Quantifying resource in catalytic resource theory

Publication Type:
Working Paper
Citation:
2017
Issue Date:
2017
Full metadata record
We consider a general resource theory that allows the use of free resource as a catalyst. We show that the amount of `resource' contained in a given state, in the asymptotic scenario, is equal to the regularized relative entropy of resource of that state, which then yields a straightforward operational meaning to this quantity. Such an answer has been long sought for in any resource theory since the usefulness of a state in information-processing tasks is directly related to the amount of resource the state possesses in the beginning. While we need to place a few assumptions in our resource theoretical framework, it is still general enough and includes quantum resource theory of entanglement, coherence, asymmetry, non-uniformity, purity, contextuality, stabilizer computation and the classical resource theory of randomness extraction as special cases.

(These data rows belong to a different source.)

DFT results

NiSi (Pmmn) / DFT (LDA) / computed band gap 0.00 eV; vs measured: NiSi (Pnma): band gap 0 eV (a metal, no gap)
ZrNi2SiGe (#123), 2:2 superlattice / SevenNet-l3i5 (machine-learned potential) / energy of formation -0.70 eV/atom
TiSiO4 (#109) / DFT-PBEsol / hole mass (harmonic mean over directions) 1.539 m_e
MoWRhCo (#47), 1:1 superlattice / r²SCAN+rVV10 / energy of formation 0.01 eV/atom
SrCaMg2Cu4 (#123), 1:1 superlattice / PBEsol+D3 / density of states within about 0.4 eV of the Fermi level 0.440 states/eV per atom
TiAu5 (#65) / PET-OMat-S (machine-learned potential) / elastic Debye temperature 160.1 K
ZrTiPt2Ni2Cd2 (P-4m2), 2 + 2 superlattice / DFT-PBEsol / density 11.68 g/cm³ / mean distance to the nearest neighbour 2.739 Å / lattice constant a 4.121 Å / lattice constant c 14.60 Å / mean distance from Ti to its 12 nearest neighbours 2.781 Å / mean distance from Zr to its 12 nearest neighbours 2.832 Å
Co2AsTe2, two-dimensional crystal, two monolayers stacked with a 180° twist, tellurium above cobalt / DFT (LDA) / density of states within about 0.2 eV of the Fermi level 0.622 states/eV per atom / binding energy of the two layers 0.287 J/m²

formula & space group & system & measured & theory & remark & result \\
\hline
YSc2N3 & P-3m1 & - & - & DFT (PBEsol) & - & formation energy -1.98 eV per atom \\
pyrite-type zinc diselenide & #205 & (110) facet, 6.6 Å film & - & PBE0@PBE & - & theoretical band gap 2.40 eV \\
Cd$_5$S$_2$SeTe$_2$ & #160 & - & - & Stillinger-Weber (force field) & without LO-TO splitting & highest zone-center phonon 349 cm⁻¹ \\
Sr2PdO3 & Immm & (001) surface, 6.4 Å film & - & HSE06@PBE & - & ionization energy 4.17 eV \\
GeSiO$_4$ & #20 & Ag$_{\mathrm{Si}}$ center, 1 in 4 & - & RPBE & - & net spin moment of the cell 1 μB; largest spin moment on one atom 0.128 μB \\
Ti$_2$SiGe & #12 & - & - & DFT (PBE) & doubtful: it includes the strain energy of another functional's geometry & formation energy -0.49 eV per atom \\
CuAu-type InGaP$_2$ & - & - & Ga0.5In0.5P (alloy, F-43m): band gap 1.85 eV (direct) & PBE+D3 & - & theoretical band gap 0.78 eV \\
CuAu-ordered AlInAs2 & P-4m2 & neutral Al interstitial, under +2.4% of biaxial strain in the (001) plane (on the ordered crystal's own axes), 32-atom cell, from the pure elements & - & MACE-MPA-0+D3(BJ) (machine-learned potential) & - & formation energy 1.81 eV \\
MgZnIn4O8 & F-43m & - & - & DFT (PBEsol) & - & static dielectric constant 10.2 \\
InAl$_2$As$_2$Sb & #44 & (010) facet, 4.2 Å film & - & DFT (PBEsol) & - & mean distance to the nearest neighbour 2.491 Å; distance between the film's outermost nuclei 3.388 Å; shortest distance between two atoms 2.393 Å \\
TaNb$_2$Ru$_9$ & #164 & - & - & SevenNet-0 (machine-learned potential) & - & volume 14.9 Å³ per atom \\
SrCa$_2$Ga$_3$Ge$_3$H$_3$ & #146 & - & - & revPBE+D3(BJ) & - & hole mass (harmonic mean over directions) 0.259 m_e; energy of mixing from CaGaGeH and SrGaGeH in the P3m1 structure 2.326 meV/atom \\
hexagonal Al$_3$TiZr$_2$ in P6$_3$/mmc, no. 194; EAM (force field) (remark: without LO-TO splitting); ω$_{max}$(Γ) 385 cm⁻¹
rutile-type iridium oxide, Ca incorporated on the Ir sublattice (Ca$_{Ir}$), 1 in 8; BEEF-vdW; density of states within about 0.4 eV of the Fermi energy 0.580 states/eV per atom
* PtSeTe (P-3m1), Te_i[0], 24-atom cell: DFT-LDA density of states within about 0.4 eV of the Fermi level 0.356 states/eV per atom
* NiAu4Zn3 (P4/mmm), neutral Au vacancy (next to 6 Au, 4 Ni and 4 Zn), 32-atom cell: WC density of states within about 0.4 eV of the Fermi level 0.478 states/eV per atom
* Ga4NiPd2Ca (R-3m), Cu_Pd, 1 in 8: r2SCAN meta-GGA density of states within about 0.4 eV of the Fermi level 0.366 states/eV per atom
* LaRhGa (P4/nmm), Zn substituting for Ga, 1 in 8: r2SCAN+rVV10+SOC density of states within about 0.4 eV of the Fermi level 0.681 states/eV per atom
* Pt3Mo (I4/mmm), V_Pt[0] (site 2 of 2), 36-atom cell: r2SCAN meta-GGA density of states within about 0.4 eV of the Fermi level 0.746 states/eV per atom
* La3MgO (Pm-3m), V_La[0], 40-atom cell: GGA-PBEsol density of states within about 0.4 eV of the Fermi level 0.895 states/eV per atom
* PdLa2As2 (P63/mmc), La_Pd[0], 30-atom cell: optB88-vdW density of states within about 0.4 eV of the Fermi level 0.343 states/eV per atom
* Al4Ga3AuBa2 (P-4m2), Sr_Ba, 1 in 8: GGA-PBEsol density of states within about 0.4 eV of the Fermi level 0.336 states/eV per atom
* Al3Ag7 (P-1): DFT-LDA density of states within about 0.4 eV of the Fermi level 0.266 states/eV per atom
* modified-fluorite RuO2: optB86b-vdW+U density of states within about 0.4 eV of the Fermi level 0.536 states/eV per atom
* HfTaSSe3 (P3m1), neutral S vacancy, 24-atom cell: mBEEF density of states within about 0.4 eV of the Fermi level 0.286 states/eV per atom
* Cu2Y2Te (P-6m2), Fe_Cu (site 2 of 2), 1 in 12: r2SCAN meta-GGA density of states within about 0.4 eV of the Fermi level 0.634 states/eV per atom, spin polarisation near the Fermi level -12.15 %, net spin moment of the cell 2.335 μB, largest spin moment on one atom 2.651 μB
* AlCo2Ta (Fm-3m), Fe_Al, 1 in 8: GGA-PBEsol density of states within about 0.4 eV of the Fermi level 0.666 states/eV per atom, spin polarisation near the Fermi level -12.96 %, net spin moment of the cell 18.6 μB, largest spin moment on one atom 2.701 μB
* Cu3LaBa2O7 (P4mm), C_O (site 3 of 4), 1 in 28: r2SCAN+D4 density of states within about 0.4 eV of the Fermi level 0.388 states/eV per atom
* CoMo6Ti (C2/m), Ti_Mo[0] (next to 2 Co, 10 Mo and 2 Ti), 24-atom cell: HSE06 hybrid DFT density of states within about 0.4 eV of the Fermi level 0.560 states/eV per atom, spin polarisation near the Fermi level 12.86 %, net spin moment of the cell 6.588 μB, largest spin moment on one atom 2.121 μB
* Ti6CN2 (P42/mnm): mBEEF density of states within about 0.4 eV of the Fermi level 0.518 states/eV per atom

When MgHg4Se2Te3 (I-4m2) is calculated with DFT (LDA) (remark: without LO-TO splitting), the maximum zone-center phonon frequency (no LO-TO splitting) is 290 cm⁻¹.
We ran PET-OMat-S (machine-learned potential) on tetragonal Mo2Ni2Si3Ge (No. 99) (remark: without LO-TO splitting) and found that its maximum zone-center phonon frequency (no LO-TO splitting) is 315 cm⁻¹.
We ran DFT-PBEsol on trigonal ScInN2 (No. 164) (remark: without LO-TO splitting) and found that its maximum zone-center phonon frequency (no LO-TO splitting) is 558 cm⁻¹.
We ran DFT-PBEsol on trigonal Bi2ThLi2 (No. 164) (remark: without LO-TO splitting) and found that its maximum zone-center phonon frequency (no LO-TO splitting) is 294 cm⁻¹.
When tetragonal Al4Cr (No. 87) is calculated with DFT-r2SCAN (remark: doubtful: it relaxed to a cell whose proportions differ from the given one's by over 8%; without LO-TO splitting), the maximum zone-center phonon frequency (no LO-TO splitting) is 348 cm⁻¹.
When BaSn5 (P6/mmm) is calculated with rev-vdW-DF2 (remark: without LO-TO splitting), the maximum zone-center phonon frequency (no LO-TO splitting) is 119 cm⁻¹.
We ran rev-vdW-DF2 on L12 Pt3Y (remark: without LO-TO splitting) and found that its maximum zone-center phonon frequency (no LO-TO splitting) is 200 cm⁻¹.
When Y2MnZrS6 (R3) is calculated with DFT-PBEsol (remark: without LO-TO splitting), the maximum zone-center phonon frequency (no LO-TO splitting) is 341 cm⁻¹.
When MoCo3Si5 (P3m1) is calculated with PET-OMat-S (machine-learned potential) (remark: without LO-TO splitting), the maximum zone-center phonon frequency (no LO-TO splitting) is 374 cm⁻¹.
We ran DFT (LDA) on Hg3SnS4 (Pm-3m) (remark: without LO-TO splitting) and found that its maximum zone-center phonon frequency (no LO-TO splitting) is 270 cm⁻¹.
When rhombohedral Bi4AuPd2 (No. 166) is calculated with MACE-MPA-0 (machine-learned potential) (remark: without LO-TO splitting), the maximum zone-center phonon frequency (no LO-TO splitting) is 126 cm⁻¹.
We ran MACE-MPA-0 (machine-learned potential) on LaPdGaSi (Cmcm) (remark: without LO-TO splitting) and found that its maximum zone-center phonon frequency (no LO-TO splitting) is 257 cm⁻¹.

Simulation summary

Q: What does r²SCAN give for CaCu2VS4 (I-42m) (at 3 GPa)?
A: The net magnetic moment is 0.12 μB per atom.

Task: estimate the HSE result for tetragonal In₂O₂Te (I4/mmm, No. 139) (remark: without LO-TO splitting).
Answer: highest zone-center phonon frequency 560 cm⁻¹

Task: estimate the rev-vdW-DF2 result for 1T-molybdenum disulfide (at 2 GPa).
Answer: density of states within about 0.2 eV of the Fermi level 0.433 states/eV per atom and mean Fermi velocity 3.904 10⁵ m/s

Q: What does r²SCAN give for tetragonal SrNiCoSn₂ (P4/nmm, No. 129) (-1% biaxial strain in the (001) plane)?
A: The lattice constant a is 4.482 Å, the lattice constant c is 10.20 Å, the density is 7.175 g/cm³, the mean distance to the nearest neighbour is 2.720 Å, the shortest distance from Ni to its first shell of neighbours is 2.558 Å and the longest distance from Ni to its first shell of neighbours is 2.558 Å.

DFT results

We ran PBE on AgScS2 in R3m and found that its lattice constant a is 3.766 Å, its lattice constant c is 20.63 Å, its density is 4.264 g/cm³, its mean distance to the nearest neighbour is 2.519 Å and its shortest distance between two atoms is 2.434 Å.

Computed values

## Ti2O3 in P-4m2
PBEsol results
density: 5.30 g/cm³
states at Fermi level: 0.22 per eV per atom
experiment: Ti2O3 (corundum, R-3c): density 4.574 g/cm³ (298 K, X-ray diffraction)

## lithium rhenium oxide (LiReO4) in P2/c, monoclinic
HSE06 results
calculated least direct gap: 3.85 eV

Measurements on CaClF (P4/nmm) find a volume of 17.23 Å³/atom (diffraction).
Task: estimate the DFT-PBE result for rorisite (CaClF) in P4/nmm.
Answer: mean atomic volume 17.7 Å³/atom

Task: estimate the r2SCAN+U result for NaFe2OF5 in Imm2.
Answer: mean atomic volume 12.6 Å³/atom

Q: What does r2SCAN+rVV10 give for RbCdAs in P-6m2?
A: The mean atomic volume is 31.8 Å³/atom.

Q: What does DFT-PBEsol give for ScCoH6 in F-43m?
A: The mean atomic volume is 7.3 Å³/atom.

r²SCAN predicts that CaRuGe (P4/nmm, No. 129) has a bulk modulus B0 of 71 GPa.

r2SCAN+rVV10 predicts that C14H8N2O4 (Pc, No. 7) has an a-axis hole mass mh,a of 2.7 mₑ, a mh* (⊥ ab plane) of 16 mₑ and a m*h,b of 23 mₑ.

According to PBEsol+D3(BJ)+SOC, ZnSiN2 in P3m1 has a calculated smallest direct gap of 0.751 eV.

In experiments on Mo (Im-3m), the bulk modulus is 261 GPa (bcc). At the LAK level, body-centered cubic Mo shows a bulk modulus of 244 GPa.

According to PBE+D3, AlGaInP3 in P3m1 has a mean electron mass of 0.13 m_e.

Measurements on Ga0.5In0.5Sb (alloy, F-43m) find a band gap of 0.34 eV. At the rSCAN level, GaInSb2 in P3m1 shows a calculated band gap of 0.00 eV.

At the PBE+U level, Cd3Co2Eu in Cmcm shows a lattice constant a of 10.26 Å, a lattice constant b of 9.188 Å and a lattice constant c of 5.365 Å.

According to PBEsol+D3(BJ), Cd7S4Se3 in R3m has a calculated band gap of 0.76 eV.

In the lab, unstrained ScNaF4 (P31) shows a volume of 12.50 Å³/atom (293 K, diffraction). According to PET-OMat-S (machine-learned potential), ScNaF4 in P-6 (under biaxial strain of +1% in the (11-20) plane) has a volume of 11.1 Å³/atom.

At the PBE+D3(BJ) level, Mo4S4SeTe3 in Pm shows an energy of formation of -0.67 eV/atom.

At the WC level, Sn2AuCo5 in Amm2 shows a density of states within about 0.2 eV of the Fermi level of 1.327 states/eV per atom, a spin polarisation near the Fermi level of -58.02 % and a largest spin moment on one atom of 1.382 μB.

According to rev-vdW-DF2, InB5N4Sb2 in Cm (remark: doubtful: the cells may differ in a second way, such as a distortion that only some of them made, so their differences needn't come from the stated change) has a volume of 13.4 Å³/atom.

At the PBEsol level, VZrSe4 in Pc shows a density of states within about 0.4 eV of the Fermi level of 0.374 states/eV per atom, a spin polarisation near the Fermi level of 71.33 % and a largest spin moment on one atom of 1.252 μB.

Experiment gives Sr2NiMoO6 (I4/m) an ordered moment of 1.88 μB (for Ni, at 20 K, by neutron diffraction, on a powder). At the vdW-DF-cx level, Sr2NiMoO6 in Fm-3m (at 4.5 GPa) shows a largest spin moment on one atom of 1.542 μB.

Calculated properties

formula; space group; case; functional; cell volume per atom [Å³ per atom]
GeSnO₂; P4mm, tetragonal; under an applied pressure of 2 GPa; r²SCAN+rVV10; 14.7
| Compound | Method | Remark | Allen–Feldman thermal conductivity κAF at room temperature [W/(m·K)] | Coefficient of thermal diffusivity at room temperature [mm²/s] |
|---|---|---|---|---|
| melt-quenched amorphous C:H (49 at.% H, mass density 1.536 g cm⁻³) | r2SCAN+rVV10 | a learned potential made the glass; this method failed its lab check; its conductivities tend to be low | 0.689 | 0.390 |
Calculated properties

crystal & space group & system & theory & remark & result & expt. \\
\hline
Ga2O3 & Pnma & +2.25% uniaxial strain along [100] & r²SCAN+D3(BJ) & - & calculated smallest direct gap 2.248 eV & unstrained Ga2O3 (β, C2/m): smallest direct gap 4.9 eV (ARPES) \\
RbPbCl3 & R-3c & - & DD-RSH-CAM & - & calculated band gap 4.4 eV & - \\
Cu$_{5}$InZn$_{4}$ & #123 & under uniaxial strain of +1.6% in the [110] direction, other dimensions fixed & DFT (r2SCAN) & - & density of states within about 0.2 eV of the Fermi level 0.224 states/eV per atom; energy relative to the unstrained cell 2.292 meV/atom; uniaxial stress, positive in tension 3.346 GPa & - \\
CoFeNi$_{4}$Pt$_{2}$ & #115 & - & PET-OMat-S (machine-learned potential) & - & shear modulus (Hill average) 92.91 GPa; Young's modulus (Hill average) 219.3 GPa; elastic constant C11 185.8 GPa; elastic constant C12 73.09 GPa; elastic constant C13 75.00 GPa; elastic constant C33 213.1 GPa & - \\
Al$_{6}$Cu$_{2}$MoNb$_{3}$ & #156 & strained +1.5% in shear between [11$\bar{2}$0] and [0001] & DFT (PBEsol) & - & density of states within about 0.4 eV of the Fermi level 0.352 states/eV per atom; energy relative to the unstrained cell 1.144 meV/atom; shear stress 1.659 GPa & - \\
CoNiSi$_{4}$ & #59 & - & DFT (r2SCAN) & - & density of states within about 0.4 eV of the Fermi level 0.177 states/eV per atom & - \\
Cu$_{4}$PdSr & #187 & +1.5% biaxial strain in (0001), no Poisson relaxation & PET-MAD-S 1.6 (machine-learned potential) & - & energy relative to the unstrained cell 3.766 meV/atom; mean in-plane stress, positive in tension 2.396 GPa & - \\
AlTiZn & #194 & uniaxially strained by -1% along [1$\bar{1}$00] & DFT (r2SCAN) & - & volume 15 Å³ per atom & - \\
C3H8ClNO4 & P21/c & at 1 GPa & SevenNet-l3i5+D3(BJ) (machine-learned potential) & - & volume 8 Å³ per atom & C3H8ClNO4 (P21/c) at ambient pressure: volume 9.71 Å³/atom (293 K, diffraction) \\
MnFe3 & P2/m & - & PET-OMat-S (machine-learned potential) & without LO-TO splitting & highest zone-center phonon 313 cm⁻¹ & - \\
Ir2Tl5 & C2/c & - & hybrid DFT (HSE06) & - & calculated band gap 0.0 eV & - \\
ordered Hf$_{0.5}$Zr$_{0.5}$I$_{2}$Cl & #5 & under biaxial strain of -1% in the (001) plane & optB88-vdW & doubtful & density of states within about 0.2 eV of the Fermi level 0.504 states/eV per atom & - \\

Since our resource theoretic framework includes entanglement theory, our result also implies that the amount of noise one has to inject locally in order to erase all entanglement contained in an entangled state is equal to the regularized relative entropy of entanglement, resolving an open question posted in [Groisman et al., Phys. Rev. A. 72: 032317, 2005]. On the way to prove the main result, we also quantify the amount of resource contained in a state in the one-shot setting (where one only has a single copy of the state), in terms of the smooth max-relative entropy. Our one-shot result employs a recently developed technique of convex-split lemma.